Confusion is one of the primary themes in “Elite Squad.” In almost every scene the police and the drug dealers have a hard time telling one another apart. Although members of the Elite Squad wear a black uniform with a distinct skull, knife and
Amid the chaos, and up to his elbows in the blood of thirteen-year-olds, we find Captain Nascimento, an affable, middle-aged squad leader desperate to get off the streets. The catalyst for this career change, his wife Maria, sits at home waiting to have their first child.
Due to some odd quirk in Brazilian labor law, Nascimento is unable to retire from the unit until he finds his own replacement.
High on cocaine, a gang member practices “Guitar Hero” moves as his comrades engage the police in a ferocious gun battle
crossed guns shoulder patch and the drug dealers favor unwashed T Shirts and flip flops, everyone becomes disorientated and switches sides the moment a weapon is discharged.
Director José Padilha may be trying to show how corruption creates such a web of moral confusion it ensnares both the guilty and the innocent.
It’s also possible he’s pandering to Brazilian audiences who believe that everyone is corrupt and like to have no idea who to root for until a film is almost over and they have to spot the hero from among the characters that are still alive.
As the story progresses, the pressure to find the right replacement and the stress of becoming a first-time father push Nascimento to the edge, yet the nightly firefights in the slums barely seem to faze him. From what we know about stress and its link to premature mortality, remaining on active duty with the Elite Squad would appear to be the healthier choice. Unfortunately, Nascimento’s wife sees things quite differently.
In such a testosterone driven film, it’s a nice change of pace to see men on both sides of the law rendered completely impotent by their wives.
Shoulder patch of the real “Tropa de Lite.”
A symbol of integrity and commitment to justice
In Central American countries, women traditionally express unhappiness by wailing loudly and tearing at their husband’s clothes. In Brazil, women with children send out cries on a frequency that causes infants, toddlers and tweens to accompany them in what can only be described as a bawling tsunami. Those who are pregnant follow their husbands from room to room, clutching their swollen bellies doing a spot-on imitation of Talia Shire in “The Godfather.” Unable to handle the noise most of the men break in less than a minute and join the weeping.

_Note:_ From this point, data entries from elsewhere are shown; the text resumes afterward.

| Formula | Space group | Functional | Result |
|---|---|---|---|
| Ca1 Sn1 Tl2 | P4/mmm, #123 | r2SCAN | bandwidth of hyperbolic dispersion 0.00 eV; chroma in the L*a*b* color space 1; L* colour parameter 91; CIE a* 0.00; b* 1; smallest principal plasma frequency ħω_p 7.11 eV |
| Ba1 Mg1 Na2 P1 | P4/nmm, #129 | r2SCAN+rVV10 | bandwidth of hyperbolic dispersion 0.00 eV; chroma in the L*a*b* color space 36; L* colour parameter 67; CIE a* 11; b* 34; smallest principal plasma frequency ħω_p 1.57 eV |
| LuRe2Si2 | I4/mmm | r2SCAN | bandwidth of hyperbolic dispersion 0.00 eV; chroma in the L*a*b* color space 8; L* colour parameter 74; CIE a* 6; b* 5; smallest principal plasma frequency ħω_p 5.02 eV |
| CsCl-type CaTl | Pm$\bar{3}$m, #221 | r2SCAN | bandwidth of hyperbolic dispersion 0.00 eV; chroma in the L*a*b* color space 19; L* colour parameter 85; CIE a* 5; b* 18; smallest principal plasma frequency ħω_p 6.68 eV |
| Sc1 Sn1 | I4$_{1}$/amd, #141 | r2SCAN | bandwidth of hyperbolic dispersion 0.00 eV; chroma in the L*a*b* color space 2; L* colour parameter 78; CIE a* 0.00; b* -2; smallest principal plasma frequency ħω_p 2.77 eV |
| YCoC | P42/mmc | r2SCAN+rVV10 | bandwidth of hyperbolic dispersion 0.00 eV; chroma in the L*a*b* color space 3; L* colour parameter 75; CIE a* 2; b* 3; smallest principal plasma frequency ħω_p 2.04 eV |
| L12 ScAl$_{3}$ | - | r2SCAN | bandwidth of hyperbolic dispersion 0.00 eV; chroma in the L*a*b* color space 3; L* colour parameter 84; CIE a* -3; b* 1; smallest principal plasma frequency ħω_p 5.91 eV |
| BaSrSi4 | I-4m2 | r2SCAN | bandwidth of hyperbolic dispersion 0.00 eV; chroma in the L*a*b* color space 12; L* colour parameter 70; CIE a* 9; b* 7; smallest principal plasma frequency ħω_p 2.59 eV |
| beta-MgAgSb | P4/nmm | r2SCAN | bandwidth of hyperbolic dispersion 0.00 eV; chroma in the L*a*b* color space 7; L* colour parameter 75; CIE a* 3; b* -6; smallest principal plasma frequency ħω_p 1.92 eV |
| Na3Pt2B | P4/mbm | r2SCAN | bandwidth of hyperbolic dispersion 0.21 eV; chroma in the L*a*b* color space 18; L* colour parameter 65; CIE a* -3; b* 18; smallest principal plasma frequency ħω_p 2.77 eV |
| Ca3MgPt2 | P21/m | r2SCAN+rVV10 | bandwidth of hyperbolic dispersion 0.00 eV; chroma in the L*a*b* color space 19; L* colour parameter 83; CIE a* -6; b* 18; smallest principal plasma frequency ħω_p 2.50 eV |
| Cl6 N1 Zr4 | P$\bar{3}$m1, #164 | r2SCAN+rVV10 | bandwidth of hyperbolic dispersion 0.46 eV; chroma in the L*a*b* color space 11; L* colour parameter 69; CIE a* -8; b* -7; smallest principal plasma frequency ħω_p 0.00 eV |
| Li7 Sn2 | Cmmm, #65 | r2SCAN | bandwidth of hyperbolic dispersion 0.38 eV; chroma in the L*a*b* color space 4; L* colour parameter 77; CIE a* -2; b* 4; smallest principal plasma frequency ħω_p 1.24 eV |
| tsumoite (BiTe) | - | r2SCAN | bandwidth of hyperbolic dispersion 0.00 eV; chroma in the L*a*b* color space 2; L* colour parameter 90; CIE a* -1; b* -1; flat-surface solar absorptance 31 % |
| LiMg2Ga3 | Cmmm | r2SCAN | bandwidth of hyperbolic dispersion 0.00 eV; chroma in the L*a*b* color space 2; L* colour parameter 87; CIE a* 2; b* 0.00; smallest principal plasma frequency ħω_p 8.31 eV |
| Al2 Ca1 Pt2 | I4/mmm, #139 | r2SCAN | bandwidth of hyperbolic dispersion 0.00 eV; chroma in the L*a*b* color space 14; L* colour parameter 88; CIE a* -4; b* 14; smallest principal plasma frequency ħω_p 4.89 eV |
| As1 Cu1 Te1 | P2$_{1}$/m, #11 | r2SCAN | bandwidth of hyperbolic dispersion 1.32 eV; chroma in the L*a*b* color space 5; L* colour parameter 63; CIE a* 0.00; b* -5; smallest principal plasma frequency ħω_p 0.38 eV |
| Hg1 In1 Mg1 | Pmma, #51 | r2SCAN | bandwidth of hyperbolic dispersion 0.00 eV; chroma in the L*a*b* color space 2; L* colour parameter 94; CIE a* 1; b* 2; smallest principal plasma frequency ħω_p 6.29 eV |
| AgAlGe | Ima2 | r2SCAN | bandwidth of hyperbolic dispersion 0.00 eV; chroma in the L*a*b* color space 1; L* colour parameter 89; CIE a* 1; b* 0.00; smallest principal plasma frequency ħω_p 5.73 eV |
| B1 Co1 Nb1 | Pnma, #62 | r2SCAN | bandwidth of hyperbolic dispersion 0.00 eV; chroma in the L*a*b* color space 5; L* colour parameter 79; CIE a* 1; b* 4; smallest principal plasma frequency ħω_p 3.13 eV |
| As1 Mg1 Sb1 Sr1 | P4/nmm, #129 | r2SCAN | bandwidth of hyperbolic dispersion 1.56 eV; chroma in the L*a*b* color space 16; L* colour parameter 53; CIE a* 13; b* -8; smallest principal plasma frequency ħω_p 0.18 eV |
| Mg2Zn3Ga | P63/mmc | r2SCAN | bandwidth of hyperbolic dispersion 0.00 eV; chroma in the L*a*b* color space 2; L* colour parameter 91; CIE a* 1; b* -1; smallest principal plasma frequency ħω_p 5.82 eV |
| C6 P1 Sr2 | P$\bar{6}$m2, #187 | r2SCAN+rVV10 | bandwidth of hyperbolic dispersion 1.15 eV; chroma in the L*a*b* color space 8; L* colour parameter 48; CIE a* 7; b* 1; smallest principal plasma frequency ħω_p 0.97 eV |
| Ca1 Hg1 Li12 | Fm$\bar{3}$c, #226 | r2SCAN | bandwidth of hyperbolic dispersion 0.00 eV; chroma in the L*a*b* color space 2; L* colour parameter 97; CIE a* -1; b* 2; smallest principal plasma frequency ħω_p 4.45 eV |
| Au1 Sb1 Sn1 | P6$_{3}$/mmc, #194 | r2SCAN | bandwidth of hyperbolic dispersion 0.00 eV; chroma in the L*a*b* color space 1; L* colour parameter 92; CIE a* 0.00; b* -1; smallest principal plasma frequency ħω_p 5.44 eV |
| Ba1 Nb7 O9 | P4/mmm, #123 | r2SCAN | bandwidth of hyperbolic dispersion 0.01 eV; chroma in the L*a*b* color space 7; L* colour parameter 73; CIE a* -2; b* 7; smallest principal plasma frequency ħω_p 1.54 eV |
| Nb2 Te1 | P4/nmm, #129 | r2SCAN | bandwidth of hyperbolic dispersion 0.00 eV; chroma in the L*a*b* color space 6; L* colour parameter 76; CIE a* 3; b* 6; smallest principal plasma frequency ħω_p 1.37 eV |
| LuGa3 | Pm-3m | r2SCAN | bandwidth of hyperbolic dispersion 0.00 eV; chroma in the L*a*b* color space 2; L* colour parameter 87; CIE a* -1; b* -2; smallest principal plasma frequency ħω_p 7.45 eV |
| Ca3 Pt1 Sr1 | I4mm, #107 | r2SCAN | bandwidth of hyperbolic dispersion 0.00 eV; chroma in the L*a*b* color space 11; L* colour parameter 84; CIE a* -3; b* 11; smallest principal plasma frequency ħω_p 2.13 eV |
| As1 Br2 Hf1 Zr1 | P3m1, #156 | r2SCAN+rVV10 | bandwidth of hyperbolic dispersion 1.15 eV; chroma in the L*a*b* color space 14; L* colour parameter 66; CIE a* -11; b* 9; smallest principal plasma frequency ħω_p 0.51 eV |
| AgTeSe | P-3m1 | r2SCAN+rVV10 | bandwidth of hyperbolic dispersion 0.00 eV; chroma in the L*a*b* color space 2; L* colour parameter 93; CIE a* -1; b* -2; smallest principal plasma frequency ħω_p 4.70 eV |
| C1 Lu1 Ru3 | Pm$\bar{3}$m, #221 | r2SCAN | bandwidth of hyperbolic dispersion 0.00 eV; chroma in the L*a*b* color space 6; L* colour parameter 75; CIE a* -1; b* -6; smallest principal plasma frequency ħω_p 4.49 eV |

rev-vdW-DF2 predicts that Ge2SbAlSe5 in P3m1 ((0001) plane strained biaxially by -0.8%) has a V/N of 23.2 A^3/atom.
GGA-PBEsol gives GaAl2B2As5 in Imm2 (uniaxial strain ∥ [100]: -1%) (remark: doubtful: the gap is so narrow that the bands may be inverted) an electron band mass of 0.36 m0.
r²SCAN predicts that AuCu2Sn3 in Cm ((001) plane strained biaxially by -0.75%) has a largest Cu–ligand distance in the first coordination shell of 2.916 Å and an out-of-plane strain normal to (001) of 0.841 %.
LDA+U gives manganese orthotellurate in R-3 ((11-20) plane strained biaxially by -2.25%) (remark: not the ground state) a net magnetic moment μ of 1.50 μB/atom.
GGA-PBEsol predicts that IrPtCo2Cu2 in P3m1 (+0.5% uniaxial strain along [0001]) has a density of electronic states g(E) within roughly 0.4 eV on either side of the Fermi level of 1.016 states/eV per atom, an electron spin polarization in an energy window around EF of -45.32 %, a highest spin magnetic moment among all atomic sites of 1.740 μ_B, an energy difference ΔE with respect to the unstrained lattice of 0.286 meV atom⁻¹ and an axial stress under uniaxial loading (tensile positive) of 1.638 GPa.
MACE-MPA-0 (machine-learned potential) gives Na6CSe in P-6m2 a V/N of 23.3 A^3/atom.
AM05 gives CuAu-ordered Ga2SbAs ((100) plane strained biaxially by +1.6%) an energy difference ΔE with respect to the unstrained lattice of 4.751 meV atom⁻¹ and an avg. in-plane stress (+ = tension) of 1.887 GPa.
TPSS predicts that Sr2Ga3Al5 in P2 (-2.4% uniaxial strain along [001]) has a calculated energy band gap of 0.00 eV.
r²SCAN gives Ag2PtH4 in I4/mmm a density of electronic states g(E) within roughly 0.2 eV on either side of the Fermi level of 0.022 states/eV per atom.
GGA-PBE gives BaCaZr2O6 in P4/mmm an electron band mass of 0.52 m0.
GGA-PBE predicts that Cs2PbF6 in Fm-3m (lattice parameters set to Cs2GeF6 values) has a Poisson's ratio (Hill) of 0.370, a longitudinal sound velocity vl (polycrystalline) of 2.280 km/s, a polycrystalline transverse sound velocity of 1.036 km/s and a Debye temperature from elastic constants of 125.2 K.
r²SCAN gives SrTi2SnO6 in P4/mmm (at 1.5 GPa) an a of 3.906 Å, a c of 7.819 Å, a crystallographic density Dx of 5.541 g/cm³, a mean nearest-neighbour distance of 2.113 Å, a d_min(Sn–first shell) of 2.762 Å and a largest Sn–ligand distance in the first coordination shell of 2.780 Å.
r²SCAN predicts that ZrTi3Si4 in Pm has a V/N of 15.5 A^3/atom.
GGA-PBE predicts that GaAlP2 in R3m ((0001) plane strained biaxially by -4.5%) has a V/N of 19.7 A^3/atom.
vdW-DF-C09 predicts that an isolated sheet of indium monoselenide (+2.4% equibiaxial in-plane strain) has an energy difference ΔE with respect to the unstrained lattice of 8.627 meV atom⁻¹ and a mean in-plane stress (σxx + σyy)/2 (negative in compression) of 1.547 N/m.
GGA-PBEsol predicts that La2ScHf in Pmm2 has a V/N of 27.6 A^3/atom.
GGA-PBE gives Te2SO9 in Cmmm a crystallographic density Dx of 4.397 g/cm³, a mean nearest-neighbour distance of 1.799 Å, an a of 7.134 Å, a lattice constant b of 12.02 Å, a c of 3.799 Å and an average distance from the Te site to its 6 nearest neighbors of 1.947 Å.
GGA-PBEsol predicts that Sn2HfGeSi2N8 in Cm (uniaxial strain ∥ [001]: +1.6%) has an energy difference ΔE with respect to the unstrained lattice of 2.800 meV atom⁻¹ and an axial stress under uniaxial loading (tensile positive) of 5.049 GPa.
PBE+D3 gives Cs2LiBiBr6 in Fm-3m (uniaxial strain ∥ [111]: +0.5%) (remark: doubtful) a hole eff. mass (directional harmonic avg.) of 1.180 m0.
r²SCAN gives Mn2NiCuSb2 in R3m a net magnetic moment μ of 1.50 μB/atom.
WC gives rubidium cadmium bromide in P63/mmc (remark: doubtful: it includes the strain energy of another functional's geometry) an enthalpy of formation of -1.34 eV per atom. Experimentally, RbCdBr3 (Pnma) has a formation enthalpy of -727 kJ/mol (by solution calorimetry).
GGA-PBEsol gives Mg2ZnO3 in C2/m ((001) plane strained biaxially by -1%) a hole eff. mass (directional harmonic avg.) of 1.436 m0, an energy difference ΔE with respect to the unstrained lattice of 2.169 meV atom⁻¹ and an avg. in-plane stress (+ = tension) of -3.447 GPa.
GGA-PBEsol predicts that Pb2SSe in R-3m has a calculated energy band gap of 0.18 eV. In the lab, PbS0.5Se0.5 (alloy, Fm-3m) shows a band gap of 0.33 eV (300 K).
r²SCAN predicts that Mn2S3O9 in P63/m has a net magnetic moment μ of 0.57 μB/atom.
PBE+D3(BJ) gives AlGaSe2Te in R3m a crystallographic density Dx of 5.539 g/cm³, a mean nearest-neighbour distance of 2.595 Å, an a of 3.741 Å and an average distance from the Al site to its 6 nearest neighbors of 2.681 Å.
r2SCAN+rVV10 predicts that SnSiTe in P4/nmm ((001) plane strained biaxially by +1.6%) has an out-of-plane strain normal to (001) of -1.444 %.
GGA-PBEsol predicts that CrO in P42/mmc (+1.6% biaxial strain in the (001) plane) has a V/N of 11.0 A^3/atom.
GLLB-SC predicts that NaCO2 in P21/c (+0.5% uniaxial strain along [010]) has a calculated energy band gap of 5.72 eV.
PET-OMat-S (machine-learned potential) predicts that InAlBN3 in P3m1 has an enthalpy of formation of -0.38 eV per atom.
LDA (VWN) gives tellurium diiodide in P42/mnm (under 0.5 GPa) a calculated energy band gap of 0.34 eV.
RPBE predicts that In2GaAsSb2 in P3m1 (at 4.5 GPa) has a V/N of 30.2 A^3/atom.
r²SCAN predicts that Sc4GaN5 in Immm has a polycrystalline transverse sound velocity of 5.519 km/s and a Debye temperature from elastic constants of 817.0 K.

## Y₃Pd₂Ga (space group P4/mmm), point defect Zr_Y (8-fold site), on 1 of 12 sublattice sites
GGA-PBEsol results
ΔE_sub: 0.7 eV

## PbZrO₃ (space group Imma), point defect Y_Zr, on 1 of 6 sublattice sites
HSE results
ΔE_sub: 2.9 eV

## Fe₁₃Ge₃ (space group Pm3̄m), point defect Cr_Fe (site 2 of 4), on 1 of 26 sublattice sites
GGA-PBEsol results
remark: doubtful
ΔE_sub: -0.1 eV

## skippenite (Bi2Se2Te) (space group R-3m), Cl substituting for Te, 1 in 7
r2SCAN+D3(BJ) results
remark: doubtful
ΔE_sub: -0.7 eV

## MgZn₃Te₄ (space group Amm2), point defect Au_Zn (site 2 of 2), on 1 of 12 sublattice sites
r2SCAN+D3(BJ) results
ΔE_sub: 1.7 eV

## AgTaCl₆ (space group R3̄), point defect Au_Ag, on 1 of 4 sublattice sites
WC results
remark: doubtful: it includes the strain energy of another functional's geometry
ΔE_sub: 1.3 eV

## CsRb₂IrO₄ (space group I4̄m2), point defect N_O, on 1 of 16 sublattice sites
LDA results
remark: doubtful: it includes the strain energy of another functional's geometry
ΔE_sub: 3.0 eV

## SrPdIn₄ (space group P2₁/m), point defect Ni_Pd, on 1 of 4 sublattice sites
SevenNet-l3i5 (machine-learned potential) results
ΔE_sub: 0.9 eV

## Hf₂CrN₃ (space group P3̄m1), point defect Co_Cr, on 1 of 8 sublattice sites
r²SCAN results
ΔE_sub: 0.7 eV

## TiSn₃S₆Se₂ (space group R3̄m), point defect Cl_Se, on 1 of 4 sublattice sites
GGA-PBEsol results
ΔE_sub: -1.0 eV

## δ′-Ti₂N (space group I4₁/amd), point defect La_Ti, on 1 of 20 sublattice sites
PET-OMAD-S (machine-learned potential) results
ΔE_sub: 3.2 eV

## Rb₂Cu₂TiS₄ (space group P4₂/mcm), point defect Sb_Ti, on 1 of 4 sublattice sites
r²SCAN results
ΔE_sub: 6.1 eV

## PtPd₆Au (space group P4/mmm), point defect Ir_Pt, on 1 of 4 sublattice sites
r²SCAN results
ΔE_sub: 0.6 eV

## stannite-type Cu₂ZnGeTe₄, point defect Pt_Zn, on 1 of 4 sublattice sites
r2SCAN+SOC results
remark: doubtful: it includes the strain energy of another functional's geometry
ΔE_sub: 1.1 eV

## Zr2TiSnTe8 (space group P2/m), As substituting for Te (next to 1 Sn, 1 Ti and 1 Zr), 1 in 16
rVV10 results
ΔE_sub: 0.8 eV

## Ta₂O₅ (space group Cmmm), point defect Cr_Ta, on 1 of 8 sublattice sites
HSE results
ΔE_sub: 5.8 eV

## Nb₁₄VPt (space group P4/mmm), point defect Mo_Nb (site 1 of 5), on 1 of 28 sublattice sites
r²SCAN results
ΔE_sub: -0.2 eV

## B20 NiSi, point defect Cd_Ni, on 1 of 16 sublattice sites
BEEF-vdW results
remark: doubtful: it includes the strain energy of another functional's geometry
ΔE_sub: 4.0 eV

## AlB2-type MgB₂, point defect Cr_Mg, on 1 of 8 sublattice sites
r²SCAN results
ΔE_sub: -0.6 eV

## Rb2Cu2HfTe4 (space group C222), Sb substituting for Te, 1 in 16
HSE results
ΔE_sub: 1.8 eV

## Sc₂RuZn₂ (space group I4/mmm), point defect Mg_Zn, on 1 of 10 sublattice sites
HSE results
ΔE_sub: 0.3 eV

## TiNbSi (space group P31m), Mg substituting for Ti, 1 in 9
r²SCAN results
ΔE_sub: 0.9 eV

## InGa₂As₂Sb (space group I4̄m2), point defect Si_Ga, on 1 of 10 sublattice sites
r²SCAN results
remark: doubtful
ΔE_sub: 1.1 eV

## ScInN₂ (space group Pmc2₁), point defect Ti_Sc, on 1 of 8 sublattice sites
r2SCAN+D3(BJ) results
ΔE_sub: 1.1 eV

## TiW2 (space group Fd-3m), Zr substituting for Ti, 1 in 8
r2SCAN-L results
ΔE_sub: -0.5 eV

## TiCu2Al (space group Fm-3m), Ge substituting for Al, 1 in 8
r²SCAN results
ΔE_sub: 0.9 eV

## auricupride (AuCu₃), point defect Al_Cu, on 1 of 24 sublattice sites
GGA-PBEsol results
ΔE_sub: -0.9 eV

## Mg₅Pd₄Sn (space group P4/mmm), point defect In_Mg (site 3 of 3), on 1 of 20 sublattice sites
SevenNet-l3i5 (machine-learned potential) results
ΔE_sub: 0.4 eV

## Ti₂B₃ (space group C2/c), point defect Al_B (site 3 of 3), on 1 of 30 sublattice sites
GGA-PBEsol results
ΔE_sub: 3.4 eV

## Ni₂As (space group Fm3̄m), point defect Pt_Ni, on 1 of 16 sublattice sites
HSE results
remark: doubtful: it includes the strain energy of another functional's geometry
ΔE_sub: 0.0 eV

## Zn₃SSe₂ (space group Cc), point defect Cl_S, on 1 of 6 sublattice sites
LDA results
remark: doubtful: it includes the strain energy of another functional's geometry
ΔE_sub: 1.7 eV

## Ga₂GeO₅ (space group Pnnm), point defect Se_O (site 2 of 4), on 1 of 20 sublattice sites
MS-B86bl results
remark: doubtful: it includes the strain energy of another functional's geometry
ΔE_sub: 3.6 eV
Simulation summary

compound; space group; system; method; remark; result
the reaction HCO* → CH* + O* on Si-terminated TaSi2(10-12); -; -; harmonic transition-state theory on r²SCAN+rVV10//rev-vdW-DF2; "the same calculation in rev-vdW-DF2 missed its lab check on barriers; the surface itself rearranges"; log10 of the reverse rate coefficient in s⁻¹ per surface site at 300 °C, for unit coverages of the reacting species -7.0
O diffusion along the Σ3(112)[11̄0] symmetric tilt GB in fcc Rh; -; -; RPBE; the same calculation in r2SCAN missed its lab check; "activation enthalpy of diffusion in the [11̄0] direction, including any defect formation enthalpy 0.46 eV; activation enthalpy of diffusion in the [111̄] direction, including any defect formation enthalpy 1.26 eV; activation energy in the easiest direction minus the bulk value -0.87 eV; difference between grain-boundary and bulk activation energies plus segregation energy (lowest-barrier direction) -1.77 eV"
gas-phase dissociation HfF4(NCMe)⁺ (rearranged) → HfF4⁺ + MeCN; -; NCMe: acetonitrile; ωB97M-V//ωB97X-D3(BJ); not checked against measurements; dissociation energy at 0 K 3.72 eV
the gas-phase dissociation GeMe(OMe)3 → GeMe(OMe)2 + OCH3; -; -; r²SCAN-D4//ωB97X-D3(BJ); not checked against measurements; BDE at 0 K 3.65 eV
Al; Fm3̄m; Ga solute–vacancy exchange jump into a neighboring Al site, 2.83 Å hop along (0, 0.5, 0.5) in fractional coordinates; PBEsol + a wind-force scattering model; the same calculation in r2SCAN missed its lab check; K (= Z*w·ρ, j ∥ jump direction, negative along the electron flow) -145 micro-ohm cm
amorphous SiO₂ with a free OH density of 1.4 nm⁻²; -; "etch step (*O)SiF3 + HF(g) → *OH + SiF4(g) (HF breaking the last Si-O back bond; once the site has reacted with 2 HF), four-coordinate Si site, Si-F = 1.56/1.57/1.58 Å and Si-O = 1.59 Å in the initial state, 1.59 Å bond dissociates, 1.45 nm² periodic cell"; r²SCAN+rVV10; "this method missed its lab check on barriers; one patch of a glass that a learned potential made; one site of one small amorphous model; the surface is metastable, as it has a lower form"; "activation energy from the adsorbed state 1.13 eV; barrier height relative to the separated reactants 0.54 eV; reverse barrier from the adsorbed products 0.85 eV; ΔE_overall (maximum of later-state minus earlier-state energy, incl. desorption) 1.13 eV"
tetragonal PbTiO3; P4mm; W on Pb's site, with the pure elements as reservoirs; rev-vdW-DF2 with HSE06 band edges; not checked against measurements; "energy of defect formation with the Fermi level at the gap centre 0.71 eV; energetically most favorable charge state, Fermi level halfway between VBM and CBM 3 e"
AlBrCl2 adsorbed on Al-terminated γ-TiAl(110); -; -; RPBE//rev-vdW-DF2; the same calculation in rev-vdW-DF2 missed its lab check on binding energies; "Gibbs adsorption energy within the harmonic approximation at 200 °C and 10 Pa 0.09 eV; Gibbs adsorption energy within the harmonic approximation at 300 °C and 10 Pa 0.35 eV; Gibbs adsorption energy within the harmonic approximation at 400 °C and 10 Pa 0.61 eV"
amorphous In-Zn oxide (In:Zn = 1:3); -; "Zn atom (neighbours O at 1.97, 1.98 and 2.03 Å; H at 1.68 Å; nearest metal Zn at 2.91 Å; 1.68 Å from the defect) at an O vacancy holding one H (charge +1; as H on metal; the missing O was bonded to 1 In and 3 Zn; nearest metals Zn at 2.0 Å, Zn at 2.0 Å, In at 2.4 Å, Zn at 2.4 Å and Zn at 3.2 Å)"; DFT-r2SCAN; "not checked against measurements; a learned potential made the glass; without the cell's charged background, about 0.2 eV higher per unit of positive charge; with the core hole its sign may differ"; "initial-state Zn 1s core-level binding energy shift relative to the Zn average in the defect-free film 0.73 eV; initial-state zinc 1s core-electron binding energy minus that of the same atom without the defect 0.60 eV"
gaseous Ga(MeCp); -; name: (methylcyclopentadienyl)gallium; B2GP-PLYP-D3(BJ)//ωB97X-D3(BJ); not checked against measurements; "IP_vert 8.50 eV; adiabatic ionization energy (AIE) 7.85 eV"
Ga dangling bond (backed by three N) with added F near the interface of SiO2 on the polar faces of Al0.25Ga0.75N; -; cation-polar (0001) Al₀.₂₅Ga₀.₇₅N/SiO₂ interface #1, site 0.5 Å into Al₀.₂₅Ga₀.₇₅N; DFT-r2SCAN; "one site in one model; the site was built around H, so may be tight; a lower structure may be missing; the passivant doesn't stay bonded at the defect; the defect moves or rebonds away from this site; not checked against measurements"; "binding energy (positive if bound) relative to interstitial F 4.8 Å into the Al0.25Ga0.75N (Fermi level at the VBM of Al0.25Ga0.75N) 3.01 eV; binding energy (positive if bound) relative to interstitial F 4.8 Å into the Al0.25Ga0.75N (Fermi level at mid-gap of Al0.25Ga0.75N) 4.11 eV; binding energy (positive if bound) relative to interstitial F 4.8 Å into the Al0.25Ga0.75N (Fermi level at the CBM of Al0.25Ga0.75N) 3.66 eV"
amorphous In-Ga oxide (In:Ga = 3:1); -; "In atom (neighbours O at 2.12, 2.12, 2.13 and 2.18 Å; H at 1.80 Å; nearest metal Ga at 3.12 Å; 1.8 Å from the defect) at interstitial H (charge -1; as H on metal; nearest metals In at 1.8 Å, In at 2.0 Å, Ga at 2.8 Å, In at 3.0 Å and Ga at 3.1 Å)"; LAK ΔSCF on r²SCAN geometries; "not checked against measurements; a learned potential made the glass; usually not the lowest form at this charge; without the cell's charged background, about 0.2 eV higher per unit of positive charge"; core-electron binding energy shift ΔCEBE of In 3d from the In mean in the defect-free film -0.22 eV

Elite Squad is a roller-coaster ride. If emotional highs and lows and close-quarter house-to-house combat with small weapons make you queasy, then stay away. If you plan on visiting Brazil within your lifetime, then give this film a wide berth. But if you’re game for a night of constant tension and a glimpse at the back-streets of Rio from the point of view of an oppressive militant force, kick this film to the top of your Netflix queue.